While some people might sprinkle a bit of scented water on the shoulder to wish a happy new year, the young people of Thailand have turned it in to the world's largest water fight. During the day, water ceremonies involving the temple and home are performed in a subdued, happy manner. At night, Thai youth use buckets, barrels, water guns and hoses to celebrate the custom in their own exaggerated manner. It is not unusual in Bangkok to get dowsed with a bucket of ice water by someone on the back of a moving pickup truck.
A related practice is tying strings around the wrists of others and expressing good wishes for the New Year. A person approaches another with a gentle smile and holds out the string by the two ends and then begins to tie. The person receiving the string has his or her arm outstretched with the under side of the wrist facing upward. While tying the strings, the person recites short prayers of blessing spoken directly for the individual. During Songkran a person could have as many as 25 or 30 strings on each wrist, each from a different person; these are to be left on until they fall off on their own accord.

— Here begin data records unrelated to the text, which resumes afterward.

N -2.671 -8.133 -2.255
F 0.02 -3.94 -2.216
H -7.061 -0.41 -1.94
Mg -7.221 -3.225 -1.775
F -5.419 -7.268 -1.697
F -2.681 -3.14 -1.721
H -1.945 -8.118 -1.529
Rb 0.876 -6.513 -1.404
F -5.43 -2.409 -1.303
H -5.004 -5.669 -0.893
F -1.827 -5.7 -0.88
Mg -3.648 -1.577 -0.877
H -4.765 -4.015 -0.833
F -8.142 -1.506 -0.815
H -3.499 -5.079 -0.499
N -4.509 -4.916 -0.41
F -1.79 -0.734 -0.389
H -1.645 -3.369 -0.261
F -0.875 -8.308 -0.059
F -7.26 -4.107 0.013

One interstitial H atom (F30H25Mg9N6Rb3RuTl, charge -1), loosely relaxed in r2SCAN:
75
Lattice="-9.0809 0.0205 0.0152 1.8297 0.7907 -8.8767 3.6515 -8.3551 -0.0065" pbc="T T T"
F -5.381 -3.352 -8.85
F -1.463 -6.787 -8.517
N 0.931 -2.399 -8.514
H -3.812 -6.199 -8.253
H -2.923 -4.082 -8.329
H 1.223 -3.345 -8.214
Mg 0.115 -5.87 -7.956
F -1.781 -1.782 -7.971
F 3.547 -5.882 -7.729
H 0.559 -1.912 -7.699
Rb -4.473 -0.961 -7.564
F 1.532 -4.68 -7.419
H 3.159 -7.116 -7.146
H -1.062 -0.378 -7.148
F -0.987 -4.39 -7.035
Mg 3.494 -4.188 -7.026
F -7.163 -0.283 -7.003
F -3.631 -3.583 -6.699
N -0.947 0.464 -6.583
H 1.776 -7.574 -6.303
F 0.114 -6.953 -6.205
Mg -1.799 -2.785 -6.185
Tl -2.854 -6.215 -6.066
F -6.232 -2.635 -6.077
F 0.033 -2.015 -5.763
H -0.389 0.258 -5.754
H 0.438 -4.398 -5.73
Mg -7.236 -1.178 -5.251
F -2.734 -1.219 -5.301
F -5.497 -5.226 -5.214
H 1.824 -5.009 -5.024
N 0.908 -4.582 -4.839
H -5.021 -2.769 -4.785
F -5.421 -0.367 -4.776
F 0.902 0.368 -4.459
Mg 0.052 -7.949 -4.432
F -1.839 -3.754 -4.414
H 0.33 -5.216 -4.276
H 1.066 -3.7 -4.342
H -3.563 -3.399 -4.217
F 1.877 -7.186 -3.985
N -4.463 -2.982 -3.952
Mg -5.367 -6.333 -3.597
F 1.845 -2.273 -3.577
F -0.814 -6.355 -3.549
H -4.992 -3.642 -3.375
H -4.279 -2.119 -3.431
F -3.546 -5.607 -3.08
Rb -0.856 -1.4 -3.067
H -5.926 -0.16 -3.065
F -6.238 -4.776 -2.652
Mg -1.764 -4.791 -2.675
F -3.606 -0.631 -2.668
H -3.052 -7.223 -2.361
F 0.051 -4.033 -2.256
N -6.307 0.2 -2.182
F -5.298 -7.29 -1.883
Mg -7.178 -3.291 -1.793
F -2.664 -3.175 -1.757
H -7.042 -0.421 -1.821
H -1.922 -8.09 -1.474
Rb 1.009 -6.565 -1.375
F -5.342 -2.446 -1.321
F -8.028 -1.782 -1.012
F -1.773 -5.692 -0.874
H -4.72 -4.102 -0.922
Mg -3.579 -1.572 -0.868
H -4.926 -5.786 -0.843
H -3.449 -5.114 -0.489
F -1.807 -0.783 -0.474
N -4.464 -4.966 -0.431
H -1.618 -3.262 -0.365
Ru -5.234 -8.311 -0.002
F -0.792 -8.291 -0.032
H -0.111 -2.655 -0.022

One interstitial Tl atom (F30H24Mg9N6Rb3RuTl2, charge +3), loosely relaxed in r2SCAN:
75
Lattice="-9.0809 0.0205 0.0152 1.8297 0.7907 -8.8767 3.6515 -8.3551 -0.0065" pbc="T T T"
H 1.681 -2.115 -8.768
F -1.764 -6.724 -8.429
N 0.857 -2.613 -8.433
F 4.323 -5.783 -8.285
H -3.006 -4.044 -8.296
H 1.095 -3.602 -8.33
Mg 0.051 -5.947 -8.049
F -1.837 -1.749 -7.99
F 1.785 -5.107 -7.574
H 2.955 -7.324 -7.515
H 0.575 -2.238 -7.522
Rb -4.515 -0.966 -7.541
Mg 3.529 -4.195 -7.208
F 1.781 -0.533 -7.204
H -1.483 -0.376 -7.2
F -0.834 -4.369 -6.946
N -1.146 0.501 -6.759
F -3.579 -3.697 -6.666
H 1.717 -7.306 -6.408
Tl -3.8 -6.694 -6.422
Mg -1.806 -2.68 -6.249
F 0.051 -6.879 -6.14
F -6.26 -2.748 -6.103
H -0.544 0.245 -5.97
F 0.02 -1.989 -5.782
H 0.531 -4.217 -5.631
F 3.632 -5.464 -5.482
Tl -1.791 -5.725 -5.292
Mg 1.847 -1.313 -5.259
F -2.728 -1.224 -5.335
H 1.91 -5.026 -5.172
F -5.473 -0.244 -4.867
N 1.111 -4.487 -4.83
H -5.047 -2.815 -4.822
F 0.857 0.41 -4.612
F -1.74 -3.715 -4.36
H 1.439 -3.634 -4.355
Mg -3.517 0.281 -4.399
H -3.613 -3.386 -4.183
H 0.609 -5.045 -4.136
F 1.88 -7.175 -4.019
N -4.517 -2.974 -3.957
Mg -5.441 -6.305 -3.554
F -0.758 -6.268 -3.491
F -7.258 -2.175 -3.505
H -4.356 -2.088 -3.464
H -5.051 -3.608 -3.351
F -3.507 -5.59 -3.201
Rb -0.89 -1.381 -3.098
H -5.948 -0.109 -3.097
F -6.273 -4.744 -2.697
F -3.665 -0.621 -2.682
H -3.048 -7.17 -2.359
Mg -1.806 -4.63 -2.441
N -2.692 -8.122 -2.221
F 0.019 -3.936 -2.197
H -7.092 -0.391 -1.909
F -5.412 -7.255 -1.761
Mg -7.222 -3.211 -1.778
F -2.735 -3.113 -1.709
H -1.971 -8.123 -1.489
Rb 0.853 -6.522 -1.417
F -5.457 -2.393 -1.321
H -5.07 -5.616 -0.882
Mg -3.703 -1.568 -0.916
F -8.162 -1.525 -0.85
F -1.882 -5.709 -0.835
H -4.779 -3.97 -0.839
H -3.551 -5.073 -0.482
F -1.89 -0.75 -0.482
N -4.553 -4.876 -0.407
H -1.736 -3.281 -0.231
Ru 3.602 -8.344 -0.062
F -0.93 -8.313 -0.047
F 1.774 -4.062 -0.02

One interstitial Tl atom (F30H24Mg9N6Rb3RuTl2, charge +1), loosely relaxed in r2SCAN:
75
Lattice="-9.0809 0.0205 0.0152 1.8297 0.7907 -8.8767 3.6515 -8.3551 -0.0065" pbc="T T T"
F -1.72 -6.691 -8.523
H -2.977 -4.074 -8.416
H 0.491 -3.756 -8.265
F -1.757 -1.713 -8.091
Mg 0.033 -6.052 -8.045
F -4.509 -5.812 -8.039
H 2 -3.118 -7.937
F 1.989 -5.566 -7.638
Rb -4.538 -0.928 -7.632
N 1.119 -3.433 -7.52
H 3.238 -7.188 -7.418
H -1.07 -0.351 -7.16
Mg -5.323 -4.338 -7.1
F -7.221 -0.15 -7.11
F -0.991 -4.459 -7.028
H 1.346 -4.266 -6.982
H 0.676 -2.717 -6.918
F -3.579 -3.519 -6.803
N -0.852 0.552 -6.727
H 1.929 -7.363 -6.431
F 0.052 -6.937 -6.283
Mg -1.861 -2.711 -6.286
F -6.144 -2.671 -6.139
H -0.225 0.433 -5.923
Tl -2.711 -6.14 -5.833
F 0.006 -1.922 -5.829
H 0.134 -4.535 -5.582
F 3.578 -5.286 -5.406
F -2.736 -1.129 -5.439
Mg -7.193 -1.084 -5.333
H 1.721 -5.039 -5.161
H -5.088 -2.776 -4.901
F -5.438 -0.278 -4.911
N 0.852 -4.589 -4.847
F 4.538 -7.886 -4.55
Mg 0.039 -7.885 -4.541
F -1.858 -3.685 -4.529
H 1.072 -3.657 -4.468
H -3.605 -3.314 -4.299
F 1.818 -7.07 -4.084
H 0.435 -5.175 -4.118
N -4.513 -2.908 -4.059
Mg 3.627 -6.247 -3.694
F 1.784 -2.183 -3.697
F -0.896 -6.245 -3.608
H -4.344 -2.005 -3.608
H -5.01 -3.533 -3.42
Rb -0.935 -1.205 -3.336
F -3.626 -5.502 -3.166
H -5.929 0.058 -3.249
F -6.33 -4.661 -2.754
Mg -1.863 -4.663 -2.778
F -3.7 -0.525 -2.807
H -3.112 -7.043 -2.553
N -2.699 -7.967 -2.382
F -0.007 -3.869 -2.391
H -7.07 -0.268 -2.05
F -2.853 -3.051 -2.003
F -5.449 -7.133 -1.909
Mg -7.225 -3.114 -1.92
H -1.981 -7.914 -1.653
Rb 0.879 -6.368 -1.459
F -5.467 -2.41 -1.397
F -7.952 -1.371 -1.161
Mg -3.793 -1.472 -1.052
H -4.966 -5.674 -1.008
H -4.761 -4.008 -0.969
F -1.812 -5.55 -0.828
H -3.496 -5.04 -0.566
F -2.081 -0.358 -0.624
N -4.511 -4.895 -0.519
Tl -1.024 -2.465 -0.459
F -1.039 -8.315 -0.207
Ru -5.424 -8.186 -0.11
F 1.665 -4.075 -0.006

F in place of one N atom (F31H24Mg9N5Rb3RuTl, charge +2), loosely relaxed in r2SCAN:
74
Lattice="-9.0809 0.0205 0.0152 1.8297 0.7907 -8.8767 3.6515 -8.3551 -0.0065" pbc="T T T"
F -5.416 -3.372 -8.86
Ru -3.596 -7.523 -8.841
H 1.639 -1.857 -8.771
N 0.921 -2.511 -8.451
F -1.702 -6.646 -8.359
H -2.968 -4.095 -8.294
H 1.318 -3.45 -8.345
Mg 0.138 -6.043 -8.051
F 4.467 -5.945 -7.869
F -1.802 -1.807 -7.946
F 1.82 -5.091 -7.598
H 0.548 -2.193 -7.55
Rb -4.533 -0.953 -7.567
H 3.3 -7.16 -7.27
Mg 3.612 -4.278 -7.178
H -1.087 -0.311 -7.2
F -7.242 -0.211 -7.038
F -0.578 -4.36 -6.78
F -3.58 -3.634 -6.663
N -0.912 0.56 -6.683
H 1.838 -7.366 -6.451
F 0.1 -6.957 -6.226
F -6.271 -2.733 -6.156
H 0.096 -4.381 -6.055
Mg -1.849 -2.682 -6.142
Tl -2.74 -6.241 -5.849
F 0.022 -2.003 -5.785
H -0.394 0.353 -5.823
Mg 1.815 -1.178 -5.403
F 3.2 -5.286 -5.298
F -2.742 -1.199 -5.324
H 2.229 -5.046 -5.143
F 0.953 -4.558 -4.876
H -5.052 -2.792 -4.825
F -5.479 -0.347 -4.783
Mg -3.545 0.325 -4.494
F 0.869 0.368 -4.46
F -1.852 -3.754 -4.42
H -3.601 -3.388 -4.219
H 1.298 -3.391 -4.223
H 0.09 -5.461 -4.139
F 1.845 -7.172 -3.986
N -4.507 -2.973 -3.972
F 1.658 -2.561 -3.76
F -0.577 -6.079 -3.737
Mg 3.646 -6.414 -3.504
H -4.328 -2.087 -3.481
H -5.028 -3.609 -3.357
F -3.57 -5.617 -3.14
Rb -0.946 -1.373 -3.054
H -6.005 -0.129 -3.099
F -6.294 -4.76 -2.685
F -3.683 -0.585 -2.702
Mg -1.857 -4.643 -2.598
H -3.091 -7.196 -2.336
F 0.01 -3.996 -2.222
N -6.37 0.21 -2.199
F -5.416 -7.266 -1.777
H -7.114 -0.401 -1.838
Mg 1.835 -3.324 -1.712
F -2.739 -3.157 -1.719
H -1.964 -8.145 -1.508
F -5.457 -2.446 -1.363
Rb 0.967 -6.604 -1.313
F -8.099 -1.606 -0.98
F -1.818 -5.729 -0.884
H -4.768 -4.111 -0.887
Mg -3.666 -1.613 -0.888
H -4.981 -5.782 -0.825
H -3.498 -5.134 -0.484
F -1.876 -0.821 -0.458
N -4.509 -4.976 -0.399
H -1.66 -3.311 -0.274
F -4.552 -0.017 -0.075

F in place of one Rb atom (F31H24Mg9N6Rb2RuTl, charge -2), loosely relaxed in r2SCAN:
74
Lattice="-9.0809 0.0205 0.0152 1.8297 0.7907 -8.8767 3.6515 -8.3551 -0.0065" pbc="T T T"
H 1.538 -3.391 -8.807
Ru 1.806 0.786 -8.832
N 1.017 -2.527 -8.697
F -1.703 -6.739 -8.422
H -2.931 -4.043 -8.195
Mg 0.056 -5.927 -7.963
F 4.44 -5.985 -7.873
F -1.796 -1.7 -7.9
H 0.715 -2.437 -7.698
F 1.845 -5.147 -7.572
Rb -4.593 -0.985 -7.502
H -1.103 -0.175 -7.253
Mg 3.62 -4.338 -7.058
F -0.872 -4.466 -7.037
F 1.774 -0.242 -6.971
H 3.449 -7.202 -6.788
F -3.615 -3.626 -6.694
N -0.958 0.52 -6.509
H 1.82 -7.313 -6.393
F 0.36 -2.414 -6.295
F 0.086 -6.969 -6.198
F -6.192 -2.761 -6.105
Mg -1.577 -2.501 -5.907
Tl -2.675 -6.137 -5.77
H 0.381 -4.41 -5.734
H -0.753 0.001 -5.612
F -2.959 -1.199 -5.363
F 3.561 -5.352 -5.298
Mg 1.481 -1.203 -5.172
H 1.839 -4.959 -5.083
N 0.902 -4.599 -4.866
H -5.123 -2.785 -4.802
F -5.488 -0.337 -4.744
F -0.577 -1.233 -4.577
F -4.349 -7.73 -4.387
F -1.851 -3.785 -4.412
Mg -3.607 0.357 -4.376
H 0.39 -5.284 -4.304
H 1.011 -3.728 -4.337
H -3.629 -3.37 -4.264
N -4.529 -2.974 -3.976
F 1.784 -7.098 -3.939
Mg 3.628 -6.384 -3.564
F -0.862 -6.342 -3.521
F 1.831 -2.282 -3.548
H -4.343 -2.099 -3.475
H -5.02 -3.633 -3.366
H -6.018 -0.057 -3.141
F -3.603 -5.537 -3.016
Mg -1.792 -4.712 -2.654
F -6.29 -4.752 -2.638
F -3.705 -0.629 -2.62
H -3.11 -7.155 -2.351
N -2.748 -8.109 -2.235
F 0.051 -4.058 -2.234
H -7.163 -0.375 -1.941
Mg 1.82 -3.231 -1.818
F -5.423 -7.213 -1.738
F -2.748 -3.2 -1.719
H -2.021 -8.126 -1.513
Rb 0.952 -6.623 -1.321
F -5.435 -2.452 -1.274
F -1.803 -5.728 -0.868
F -8.075 -1.573 -0.94
Mg -3.641 -1.615 -0.871
H -4.802 -4.111 -0.826
H -4.949 -5.776 -0.731
H -1.617 -3.315 -0.455
H -3.49 -5.061 -0.406
F -1.918 -0.801 -0.385
N -4.504 -4.949 -0.317
H -0.211 -2.537 -0.091
F -0.937 -8.332 -0.041
F 1.818 -4.205 -0.016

Another common custom involves a person with a small silver bowl filled with a white powder or pasty substance as a sign of protection and promises to ward off evil. In one of the oldest Songkran rituals, a person with the paste is often older and he or she applies the paste to various parts of the face, neck and torso of others. One is expected to leave this paste on until it washes off with normal bathing.
New Year's Day falls on April 15. Typical merit-making rites performed on this day include the presentation of food and other offerings to Buddhist monks at the temples; donations are made; fish and birds are released; and a bathing ritual is observed whereby lustral water is poured over respected elders in a gesture of respect and reverence. The seeking of their blessing or forgiveness for past wrongdoing is also implied.
The religious ceremonies and folk rituals associated with Songkran are principally performed to bring good luck and prosperity. The rituals are also acts of gratitude and indebtedness undertaken in the memory of those who have passed on to another world.
Songkran is an exciting celebration marking the passing of time and the coming of new things through the cleansing of body and soul.